> **Problem description**: Please write out the data exactly, line by line.

> **Recorded data**:
════

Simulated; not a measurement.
{"formula": "Zr2Pd2InBi", "space_group": "I-42d", "property": "refractive index and optical absorption", "method": {"name": "r²SCAN by independent particles, moved to HSE06's gap, without excitons, local fields, phonons or spin–orbit coupling", "program": "dft", "known_error": "In our tests on 54 crystals with direct gaps over 1.2 eV, it missed the refractive index measured below the gap by 3% on average, while Abbe numbers were about a quarter too high, and absorption near the edge was often only half the measured."}, "notes": ["If p, d or f levels of Bi form a band edge, spin–orbit coupling mixes them, which can brighten a weak or forbidden transition, though not one that parity forbids, and can shrink the spread between polarisations.", "The onsets share the error of HSE06's gap. In our tests on nine compounds of Pd, Pt or Ir without moments, none an oxide, fluoride or chloride, HSE06 missed the measured gap by 0.3 eV on average, either way.", "The remaining notes are on the crystal's structure and ground state.", "Without spin–orbit coupling, the gap in r²SCAN of a compound of Pb, Bi or Po can be far wider than the real one, as it is in PbTe and Bi₂Te₃."], "structure": {"cell": {"a": 6.414, "c": 12.87}, "sites": [["Zr", "8c", 0, 0, 0.2447], ["Pd", "8d", 0.247, 0.25, 0.125], ["In", "4a", 0, 0, 0], ["Bi", "4b", 0, 0, 0.5]], "relaxed_in": "r²SCAN", "starting_structure": "a calculated one from the Open Quantum Materials Database"}, "values": {"refractive_index_at_long_wavelengths": 4.55, "electronic_permittivity": 20.7, "refractive_index_at_589_nm": 5.24, "refractive_index_at_589_nm_by_polarisation": {"across c": 5.15, "along c": 5.42}, "birefringence_at_long_wavelengths": 0.02, "birefringence_at_589_nm": 0.265, "abbe_number": null, "onset_of_direct_absorption_at_1_per_μm_eV": 0.86, "onset_above_band_gap_eV": 0.28, "onset_of_direct_absorption_at_10_per_μm_eV": 1.37, "direct_absorption_at_589_nm_per_μm": 53, "efficiency_of_an_ideal_solar_cell_0.5_μm_thick_by_direct_absorption_percent": 15.0}, "ground_state": {"method": "r²SCAN", "program": "dft", "energy_above_hull_meV_per_atom": 0, "magnetic_order": "none"}, "notes_on_the_results": {"notes": ["Every transition is moved up by 0.08 eV, which makes the least direct gap 0.58 eV, as in HSE06. That is also its band gap.", "The transition across r²SCAN's least direct gap, at Γ, is forbidden or nearly so: its Kane energy 2|p|²/m is under 0.01 eV. The first transition at that point whose mean Kane energy is 1 eV or more lies 1.23 eV higher.", "Some polarisation reaches 1 per μm at 0.82 eV, and at 0.91 eV all of them do, a spread of 0.10 eV. By axis, it is first reached at 0.91 eV across c and 0.82 eV along c.", "Up to 8 eV, the mean ε₂, smoothed, has peaks of 27 at 2.3 eV and 11 at 5.5 eV.", "Light of 589 nm lies above the direct gap, so the index there is the real part of a complex one, which we haven't tested and which can change fast with the wavelength. The mean index doesn't rise from 656 nm to 486, where it is 5.36 and 4.10, so it has no Abbe number.", "Sunlight (AM1.5G) offers 63.1 mA/cm² above the band gap of 0.58 eV, of which a film 500 nm thick on a mirror, with no reflection at its front, absorbs 52.5. With only the radiative loss of a perfect absorber with that gap, a film's efficiency would be 15.0%."]}, "run_times": {"this_property": ["HSE06 single point with band energies (12 atoms, 75 k-points, bands at 4 k-points): 92 s on 16 vCPUs (AMD EPYC).", "r²SCAN single point with independent-particle optics, 2 runs (12 atoms, 147 k-points): 35 s (1 k-point for the optics, 56 empty bands) and 12 min (90 empty bands) on 4 vCPUs (AMD EPYC).", "Together these used 75 vCPU-minutes."]}}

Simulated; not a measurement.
{"formula": "C2H9AgN2O2", "space_group": "P2_1/c", "property": "Bader charges", "method": {"name": "r²SCAN+rVV10, with Bader's analysis of the density", "program": "our DFT code", "known_error": "In our tests on over 100 crystals, our DFT code's and VASP's mean charges of an element differed by 0.01 e in the median, and by about 0.3 e at most, in perchlorates, where our DFT code's match a calculation with all the electrons."}, "notes": ["Sites are numbered by element in the order of the structure's list, and are given only where an element's atoms differ by 0.05 e or more.", "A Bader charge is not an oxidation state: in a salt it's usually smaller, and in an alloy it also counts how the atoms share the space.", "Our own script averages the atoms' charges, and gives any maximum of the density on a bond between two like atoms of a non-metal or metalloid to those atoms.", "The remaining notes are on the crystal's structure and ground state.", "r²SCAN+rVV10 puts Cu's and Ag's filled d levels too high, so such a compound's gap is typically 0.6 to 1.1 eV too narrow, and can close."], "values": {"mean_charges_e": {"Ag": 0.49, "C": 0.82, "O": -1.29, "N": -1.19, "H": 0.32}, "charges_of_unlike_sites_e": {"C1": 1.71, "C2": -0.07, "H1": 0.46, "H2": 0.46, "H3": 0.45, "H4": 0.43, "H5": 0.45, "H6": 0.08, "H7": 0.47, "H8": 0.02, "H9": 0.04}, "mean_basin_volumes_Å3": {"Ag": 22.9, "C": 7.8, "O": 15.8, "N": 15.5, "H": 4.0}}, "structure": {"cell": {"a": 8.006, "b": 12.323, "c": 5.849, "beta": 107.82}, "sites": [["Ag", "4e", 0.1232, 0.2308, 0.2672], ["C", "4e", 0.314, 0.5985, 0.3736], ["C", "4e", 0.4434, 0.6497, 0.5914], ["O", "4e", 0.1652, 0.5712, 0.3894], ["O", "4e", 0.3566, 0.5878, 0.1844], ["N", "4e", 0.0289, 0.6257, 0.7832], ["N", "4e", 0.2786, 0.0884, 0.309], ["H", "4e", 0.0465, 0.057, 0.7327], ["H", "4e", 0.0883, 0.6183, 0.6511], ["H", "4e", 0.1265, 0.6212, 0.944], ["H", "4e", 0.2239, 0.0382, 0.1665], ["H", "4e", 0.2862, 0.0435, 0.4591], ["H", "4e", 0.4167, 0.737, 0.5874], ["H", "4e", 0.4059, 0.1008, 0.3103], ["H", "4e", 0.4213, 0.1388, 0.9091], ["H", "4e", 0.4279, 0.6175, 0.7573]], "relaxed_in": "r²SCAN+rVV10", "starting_structure": "a calculated one from the Materials Project"}, "ground_state": {"method": "r²SCAN+rVV10", "program": "our DFT code", "energy_above_hull_meV_per_atom": 71, "magnetic_order": "none"}, "run_times": {"this_property": ["Our DFT code, r²SCAN+rVV10 single point with Bader charges (64 atoms, 90 k-points): 25 s on 16 vCPUs (AMD EPYC)."]}}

════

> **Task result**:
Simulated; not a measurement.
{"formula": "Zr2Pd2InBi", "space_group": "I-42d", "property": "refractive index and optical absorption", "method": {"name": "r²SCAN by independent particles, moved to HSE06's gap, without excitons, local fields, phonons or spin–orbit coupling", "program": "dft", "known_error": "In our tests on 54 crystals with direct gaps over 1.2 eV, it missed the refractive index measured below the gap by 3% on average, while Abbe numbers were about a quarter too high, and absorption near the edge was often only half the measured."}, "notes": ["If p, d or f levels of Bi form a band edge, spin–orbit coupling mixes them, which can brighten a weak or forbidden transition, though not one that parity forbids, and can shrink the spread between polarisations.", "The onsets share the error of HSE06's gap. In our tests on nine compounds of Pd, Pt or Ir without moments, none an oxide, fluoride or chloride, HSE06 missed the measured gap by 0.3 eV on average, either way.", "The remaining notes are on the crystal's structure and ground state.", "Without spin–orbit coupling, the gap in r²SCAN of a compound of Pb, Bi or Po can be far wider than the real one, as it is in PbTe and Bi₂Te₃."], "structure": {"cell": {"a": 6.414, "c": 12.87}, "sites": [["Zr", "8c", 0, 0, 0.2447], ["Pd", "8d", 0.247, 0.25, 0.125], ["In", "4a", 0, 0, 0], ["Bi", "4b", 0, 0, 0.5]], "relaxed_in": "r²SCAN", "starting_structure": "a calculated one from the Open Quantum Materials Database"}, "values": {"refractive_index_at_long_wavelengths": 4.55, "electronic_permittivity": 20.7, "refractive_index_at_589_nm": 5.24, "refractive_index_at_589_nm_by_polarisation": {"across c": 5.15, "along c": 5.42}, "birefringence_at_long_wavelengths": 0.02, "birefringence_at_589_nm": 0.265, "abbe_number": null, "onset_of_direct_absorption_at_1_per_μm_eV": 0.86, "onset_above_band_gap_eV": 0.28, "onset_of_direct_absorption_at_10_per_μm_eV": 1.37, "direct_absorption_at_589_nm_per_μm": 53, "efficiency_of_an_ideal_solar_cell_0.5_μm_thick_by_direct_absorption_percent": 15.0}, "ground_state": {"method": "r²SCAN", "program": "dft", "energy_above_hull_meV_per_atom": 0, "magnetic_order": "none"}, "notes_on_the_results": {"notes": ["Every transition is moved up by 0.08 eV, which makes the least direct gap 0.58 eV, as in HSE06. That is also its band gap.", "The transition across r²SCAN's least direct gap, at Γ, is forbidden or nearly so: its Kane energy 2|p|²/m is under 0.01 eV. The first transition at that point whose mean Kane energy is 1 eV or more lies 1.23 eV higher.", "Some polarisation reaches 1 per μm at 0.82 eV, and at 0.91 eV all of them do, a spread of 0.10 eV. By axis, it is first reached at 0.91 eV across c and 0.82 eV along c.", "Up to 8 eV, the mean ε₂, smoothed, has peaks of 27 at 2.3 eV and 11 at 5.5 eV.", "Light of 589 nm lies above the direct gap, so the index there is the real part of a complex one, which we haven't tested and which can change fast with the wavelength. The mean index doesn't rise from 656 nm to 486, where it is 5.36 and 4.10, so it has no Abbe number.", "Sunlight (AM1.5G) offers 63.1 mA/cm² above the band gap of 0.58 eV, of which a film 500 nm thick on a mirror, with no reflection at its front, absorbs 52.5. With only the radiative loss of a perfect absorber with that gap, a film's efficiency would be 15.0%."]}, "run_times": {"this_property": ["HSE06 single point with band energies (12 atoms, 75 k-points, bands at 4 k-points): 92 s on 16 vCPUs (AMD EPYC).", "r²SCAN single point with independent-particle optics, 2 runs (12 atoms, 147 k-points): 35 s (1 k-point for the optics, 56 empty bands) and 12 min (90 empty bands) on 4 vCPUs (AMD EPYC).", "Together these used 75 vCPU-minutes."]}}

Simulated; not a measurement.
{"formula": "C2H9AgN2O2", "space_group": "P2_1/c", "property": "Bader charges", "method": {"name": "r²SCAN+rVV10, with Bader's analysis of the density", "program": "our DFT code", "known_error": "In our tests on over 100 crystals, our DFT code's and VASP's mean charges of an element differed by 0.01 e in the median, and by about 0.3 e at most, in perchlorates, where our DFT code's match a calculation with all the electrons."}, "notes": ["Sites are numbered by element in the order of the structure's list, and are given only where an element's atoms differ by 0.05 e or more.", "A Bader charge is not an oxidation state: in a salt it's usually smaller, and in an alloy it also counts how the atoms share the space.", "Our own script averages the atoms' charges, and gives any maximum of the density on a bond between two like atoms of a non-metal or metalloid to those atoms.", "The remaining notes are on the crystal's structure and ground state.", "r²SCAN+rVV10 puts Cu's and Ag's filled d levels too high, so such a compound's gap is typically 0.6 to 1.1 eV too narrow, and can close."], "values": {"mean_charges_e": {"Ag": 0.49, "C": 0.82, "O": -1.29, "N": -1.19, "H": 0.32}, "charges_of_unlike_sites_e": {"C1": 1.71, "C2": -0.07, "H1": 0.46, "H2": 0.46, "H3": 0.45, "H4": 0.43, "H5": 0.45, "H6": 0.08, "H7": 0.47, "H8": 0.02, "H9": 0.04}, "mean_basin_volumes_Å3": {"Ag": 22.9, "C": 7.8, "O": 15.8, "N": 15.5, "H": 4.0}}, "structure": {"cell": {"a": 8.006, "b": 12.323, "c": 5.849, "beta": 107.82}, "sites": [["Ag", "4e", 0.1232, 0.2308, 0.2672], ["C", "4e", 0.314, 0.5985, 0.3736], ["C", "4e", 0.4434, 0.6497, 0.5914], ["O", "4e", 0.1652, 0.5712, 0.3894], ["O", "4e", 0.3566, 0.5878, 0.1844], ["N", "4e", 0.0289, 0.6257, 0.7832], ["N", "4e", 0.2786, 0.0884, 0.309], ["H", "4e", 0.0465, 0.057, 0.7327], ["H", "4e", 0.0883, 0.6183, 0.6511], ["H", "4e", 0.1265, 0.6212, 0.944], ["H", "4e", 0.2239, 0.0382, 0.1665], ["H", "4e", 0.2862, 0.0435, 0.4591], ["H", "4e", 0.4167, 0.737, 0.5874], ["H", "4e", 0.4059, 0.1008, 0.3103], ["H", "4e", 0.4213, 0.1388, 0.9091], ["H", "4e", 0.4279, 0.6175, 0.7573]], "relaxed_in": "r²SCAN+rVV10", "starting_structure": "a calculated one from the Materials Project"}, "ground_state": {"method": "r²SCAN+rVV10", "program": "our DFT code", "energy_above_hull_meV_per_atom": 71, "magnetic_order": "none"}, "run_times": {"this_property": ["Our DFT code, r²SCAN+rVV10 single point with Bader charges (64 atoms, 90 k-points): 25 s on 16 vCPUs (AMD EPYC)."]}}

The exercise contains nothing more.